Brad Feld, a Colorado-based VC, wrote an insightful piece on acceptable downtime for rapidly growing companies. It’s rarely the case, however, that executive management gets full disclosure on what root causes are responsible for the embarrasing downtime they’ve just experienced.

Will your IT Director disclose that he bent the SCSI cable bringing down the entire company’s SAN (Storage Area Network), or will he provide a slide or two on N+1 full redunancy with a capex budget increase to “fix” the problem once and for all?

Did you know that most readily-available network failover elements are not implemented because your IT staff doesn’t understand them in the first place? At the application level, how long has clustering been available and yet your company still hasn’t clustered its e-mail servers? And DNS still hasn’t been distributed, and backups and restores have never been tested.

The list is long, tiring, and boring…until your company falls flat. And maybe Brad is right.
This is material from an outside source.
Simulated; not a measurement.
{"formula": "PdAg6Au5", "space_group": "C2/m", "property": "plasma frequency and Fermi velocity", "method": {"name": "r²SCAN", "program": "The DFT code and BoltzTraP2 26.3.1", "known_error": "In our tests on 28 metals, its plasma frequencies missed the measured ones by 13% in the median and were mostly too high, most of all in the magnets Fe and FeSn, at 1.7 and 2.6 times the measured."}, "notes": ["BoltzTraP2 interpolated the bands from 16790 irreducible k-points. The sums over the Fermi surface are at 300 K, without spin–orbit coupling. The plasma frequency is Drude's, unscreened. All electrons are taken to have one mean free path λ, which isn't calculated. Correlations that make electrons heavier are left out."], "caution": "The crystal's structure or ground state is in some doubt; see the notes after the results.", "values": {"plasma_frequency_eV": 7.45, "rms_fermi_velocity_1e5_m_per_s": 11.7, "resistivity_times_mean_free_path_1e-16_ohm_m2": 10.7, "lowest_plasma_frequency_eV": 7.11, "highest_plasma_frequency_eV": 7.98, "resistivity_times_mean_free_path_along_best_axis_1e-16_ohm_m2": 9.46, "resistivity_times_mean_free_path_along_worst_axis_1e-16_ohm_m2": 11.8}, "structure": {"cell": {"a": 9.651, "b": 8.729, "c": 4.967, "beta": 100.8}, "sites": [["Pd", "2a", 0, 0, 0], ["Ag", "4i", 0.2489, 0, 0.7523], ["Ag", "8j", 0.2487, 0.1657, 0.2493], ["Au", "2d", 0, 0.5, 0.5], ["Au", "4g", 0, 0.3306, 0], ["Au", "4h", 0, 0.1644, 0.5]], "relaxed_in": "r²SCAN", "starting_structure": "a calculated one from the Alexandria database"}, "ground_state": {"method": "r²SCAN", "program": "dft", "energy_above_hull_meV_per_atom": 17, "magnetic_order": "none"}, "notes_on_the_results": {"notes": ["The plasma frequency is 7.98 eV at 5° from the normal to the ab plane, 7.22 along b and 7.11 at 5° from a, with a root mean square of 7.45. On their own k-mesh, these sums have 0.26 states per eV and atom at the Fermi level.", "The resistivity times λ is 9.46 × 10⁻¹⁶ Ω m² at 2° from the normal to the ab plane, 11.1 along b and 11.8 at 2° from a, with a harmonic mean of 10.7.", "The remaining notes are on the crystal's structure and ground state.", "The crystal lies 17 meV per atom above another structure of this formula, one from Alexandria in space group Immm."]}, "run_times": {"this_property": ["r²SCAN single point with band energies, 42 runs (12 atoms, 252 k-points): from 9 s (bands at 115 k-points) to 1.7 min (bands at 763 k-points) on 16 vCPUs, summing to 30 min.", "BoltzTraP2, band interpolation and Boltzmann transport, 4 runs (12 atoms, 6 bands): from 11 s (306 irreducible k-points) to 30 s (2,211 irreducible k-points) on 4 vCPUs (Intel Xeon), summing to 67 s.", "BoltzTraP2, band interpolation and Boltzmann transport, 2 runs (12 atoms, 6 bands): 3.4 min (6,106 irreducible k-points) and 16 min (16,790 irreducible k-points) on 32 vCPUs (AMD EPYC).", "Together these used 18 vCPU-hours."]}}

Maybe you will get a free pass. If you’re lucky, you’ve got a 2X capex budget to play with and your management team will swallow your power point slide explaining the unfortunate circumstance (without revealing the real root cause).

A data point of one

That’s really what you base your management decisions on when you accept chronic and embarassing downtime — a data point of one. Your IT staff’s assessment of what when wrong in their backyard.

By all means, seek out at least a second opinion. You will be surprised to learn that not all redundant system fixes require the brute force 2X spending to stop the bleeding.